## Required work
Using the passage on the Satyam scandal, answer these questions:
(a) Since what year had PwC audited Satyam's financial statements?
(b) Under which regulation of the SEBI Prevention of Insider Trading (PIT) Regulations 1992 were the charges framed?
(c) Which two managerial individuals did Satyam and SRSR have in common?

***** Supplied passage

The CFO and head of the internal audit of the company also played a huge part in the scam. They aided in the creation of thousands of fake employees and customer identities so that a huge sum could be shown deposited towards pay accounts and against invoices. This money would then be withdrawn by Mr Raju and diverted to companies he had ownership and interests in.


Role of the Auditor

Satyam’s financial statements were audited by PwC (PriceWaterCoopers) since 2000. The auditor firm claimed that it cannot be held responsible as it only audited the financial statements that came from the company’s management. However, the auditor's role is not to audit statements blankly that are placed in front of them but to conduct independent verification with banks to verify the stated figures and also try to spot financial misreporting. The auditor here clearly failed to notice the deception of this scale over the years, raising a lot of suspicions. Later, it was also revealed that Satyam was paying PwC double its fees. The auditor was convicted guilty in the case and its licence was revoked for two years.


Insider Trading charges


SRSR Holdings Pvt Ltd

SEBI framed charges against certain individuals in the Satyam scandal under Regulation 3 of SEBI Prevention of Insider Trading (PIT) Regulations 1992. The first one is SRSR Holdings Pvt Ltd. The shareholding of SRSR Holdings accounted for nearly 8.6% of the total shares of Satyam. This figure equates to more than 99% of the total shareholding of the promoter group of Satyam. Raju and his sibling Rama Raju, who were the key heads of Satyam also held the position of directors and shareholders of SRSR Holdings. In addition to them, their wives were also shareholders of SRSR Holdings. SRSR Holdings had pledged the shares of Satyam on behalf of the loans taken by various promoter group entities of Satyam, amounting to a total valuation of ₹1,258 crore from financial institutions. The value at which the shares were pledged was ₹402.80. SEBI threw allegations of insider trading against SRSR. The foundation which formed SEBI’s allegations and its findings in this respect were the following-

1. Deliberate pledging of shares- Satyam and SRSR shared two common managerial individuals, i.e. Ramalinga Raju and Rama Raju. They were naturally aware of the existing asymmetry in the financial accounts of Satyam. Despite being aware of what was happening, they took a decision to pledge the shares of Satyam. This act was driven by a capitalist motive as the consideration for the pledge was acquiring large sums of money to benefit the promoters personally as well as the promoter entities.

2. Qualification as an insider- SRSR primarily denied the status of “insider” granted to it by stating that it does not fit under the definition of “insider”. To the contrary, SEBI held that SRSR would suitably fall under the head of “person deemed to be a “connected person” due to the mutual managerial connection that they shared. And thus it was held to be qualified as an insider.

3. Denial of the possession of “unpublished price-sensitive information”- The company defended its liability on one of the grounds that private knowledge in possession of certain directors cannot be extended to make the company liable. SEBI remarked that because the approval for pledging the securities required compulsory authorisation by the Raju brothers owing to their directorial position, and because they were well aware of the financial asymmetry prevalent in Satyam, SRSR possessed “price-sensitive information”.

**********
***** Dataset section

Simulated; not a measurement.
{"formula": "K4MgF5", "space_group": "I4/m", "property": "magnetic ground state among collinear orders", "method": {"name": "r²SCAN", "program": "dft", "known_error": "On oxides and halides that come out as metals without a U in our tests, it told rightly whether a magnet has a net moment or is an antiferromagnet in 25 of 44, and gave moments to 32 of 38 that have no magnetic order. Its competing phases and elements may have used any of our builds. Put on one zero, their energies agreed within 0.13 meV per atom in nine of ten, but about one magnetic run in fifty ended in another state."}, "notes": ["This is the lowest state found from two collinear starts.", "Without a U, r²SCAN can turn an insulating oxide or halide with moments into a metal.", "r²SCAN can give a metal moments that are too large, or that the real one lacks, and can choose the wrong order."], "caution": "Some of these results are doubtful; see the notes after them.", "values": {"magnetic_order": "ferromagnetic", "kind_of_order_is_decided_in_this_method": false, "net_moment_μB_per_formula_unit": 0.44, "magnetisation_T": 0.026, "spin_polarisation_at_fermi_level_percent": -38}, "structure": {"cell": {"a": 9.965, "c": 3.974}, "sites": [["K", "8h", 0.2411, 0.414, 0], ["Mg", "2a", 0, 0, 0], ["F", "2b", 0, 0, 0.5], ["F", "8h", 0.0993, 0.1758, 0]], "relaxed_in": "r²SCAN", "starting_structure": "a calculated one from the Alexandria database"}, "ground_state": {"method": "r²SCAN", "program": "dft", "energy_above_hull_meV_per_atom": 51}, "notes_on_the_results": {"notes": ["The polarisation is averaged over about 0.1 eV, and is negative since it favours the minority spin.", "The magnetic order is undecided, since no order with opposed spins was tried. The values are for parallel spins. The moment lies between the atoms."]}}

**********

## Answer section
(a) 2000
(b) Regulation 3
(c) Ramalinga Raju and Rama Raju